A Sebi study has revealed that over 50 per cent of IPO shares allotted to retail investors (by value) between April 2021 and December 2023 were sold within a week of listing. This figure rose to 70 per cent within a year.
Investor behaviour was closely linked to returns. When listing gains exceeded 20 per cent, 67.6 per cent of shares were offloaded in the first week. In contrast, only 23.3 per cent were sold when IPOs delivered negative returns.
Retail investors often treat IPOs as speculative bets, with many exiting on listing day to pocket quick gains. By rebalancing the allocation, reducing retail share and increasing institutional reservation, Sebi appears to be nudging the market toward more fundamentally driven participation, stated Mundhra.
Passive Participation Through DIIs
The Sebi proposal indicates that if the shares reserved for small investors are not fully subscribed, the remaining shares will be allocated to large institutions (like mutual funds, insurance firms, banks, etc.), ensuring that all shares can be sold efficiently.

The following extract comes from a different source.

As measured, K2CN2 (C2/m) has a = 5.788, b = 5.703, c = 5.786 Å (powder X-ray diffraction, on the paper's own axes). At the HSE level, K2CN2 (C2/m) shows an a-axis length of 5.791 Å, a lattice constant b of 5.733 Å, a lattice constant c of 5.830 Å, a density ρ of 2.148 g/cc, an average nearest-neighbor distance ⟨dNN⟩ of 1.853 Å and a conventional unit cell angle β of 109.3 deg. At the r²SCAN level, an Al-for-In substitution in Ca2Au3InGa4 (P-4m2) (1 in 4) shows an a-axis length of 4.286 Å, a lattice constant c of 11.19 Å, a ⟨d⟩ from the doped site to its 8 NNs of 2.785 Å and a relative change in volume per atom of -1.066 %. According to r²SCAN, Pt3Sb2 (Ibam) has an a-axis length of 6.538 Å, a lattice constant b of 11.01 Å, a lattice constant c of 5.362 Å, a density ρ of 14.26 g/cc, an average nearest-neighbor distance ⟨dNN⟩ of 2.606 Å and a shortest interatomic distance of 2.590 Å. At the r²SCAN level, a Sn-for-Sc substitution (site 2 of 3) in Sc3InN4 (Pmmn) (1 in 12) shows an a-axis length of 3.216 Å, a lattice constant b of 4.533 Å, a lattice constant c of 12.87 Å, a ⟨d⟩ from the doped site to its 6 NNs of 2.240 Å and a relative change in volume per atom of 0.300 %. At the r²SCAN level, a Rb-for-Cs substitution in CsK2Au3Sb2 (R-3m) (1 in 4) shows an a-axis length of 6.400 Å, a lattice constant c of 21.86 Å, a ⟨d⟩ from the doped site to its 18 NNs of 4.093 Å and a relative change in volume per atom of -0.795 %. At the r²SCAN level, a Pb-for-vanadium substitution in corundum-type V2O3 (1 in 16) shows an a-axis length of 5.066 Å, a lattice constant c of 13.91 Å, a ⟨d⟩ from the doped site to its 6 NNs of 2.404 Å and a relative change in volume per atom of 3.031 %. According to HSE, a Pb-for-Y substitution in YAlN2 (Pna2_1) (1 in 8) has an a-axis length of 5.926 Å, a lattice constant b of 6.989 Å, a lattice constant c of 5.300 Å, a ⟨d⟩ from the doped site to its 4 NNs of 2.362 Å and a relative change in volume per atom of 0.585 %. At the r²SCAN level, a Bi-for-Ti substitution (site 3 of 3) in Hf2ZrTi3N6 (Cm) (16.7% Bi) shows an a-axis length of 13.89 Å, a lattice constant b of 3.189 Å, a lattice constant c of 6.339 Å, a ⟨d⟩ from the doped site to its 6 NNs of 2.371 Å and a relative change in volume per atom of 5.689 %.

Moreover, to compensate for the decreased retail allotment, the paper suggests increasing the reservation for domestic mutual funds in the non-anchor QIB category from the existing 5 per cent to 15 per cent. Sebi states that this would maintain elevated levels of active retail involvement, integrating both direct and mutual fund investment options.
Limited Impact On IPOs Frenzy
In 2024, only seven IPOs exceeding Rs 5,000 crore were issued, featuring companies like Vishal Mega Mart and Bajaj Housing Finance, which debuted strongly, listing at premiums of 44 per cent and 135 per cent, respectively. However, the others delivered muted returns.
This trend has persisted into 2025, with two only significant IPOs, HDB Financial Services and Hexaware Technologies, which debuted with issue size over Rs 5,000 crore.
In sharp contrast, IPOs under Rs 5,000 crore consistently excelled in 2024, with 84 of these issued during the year, and 55 of them providing strong gains on listing day ranging from 15 to 100 per cent.
The impact on retail participation is likely to be limited. As of FY25, around 80 mainboard IPOs have hit the market, so there are still plenty of opportunities for retail investors. This change mainly affects very large IPOs and won’t reduce overall retail access in any major way, Gagdani highlighted.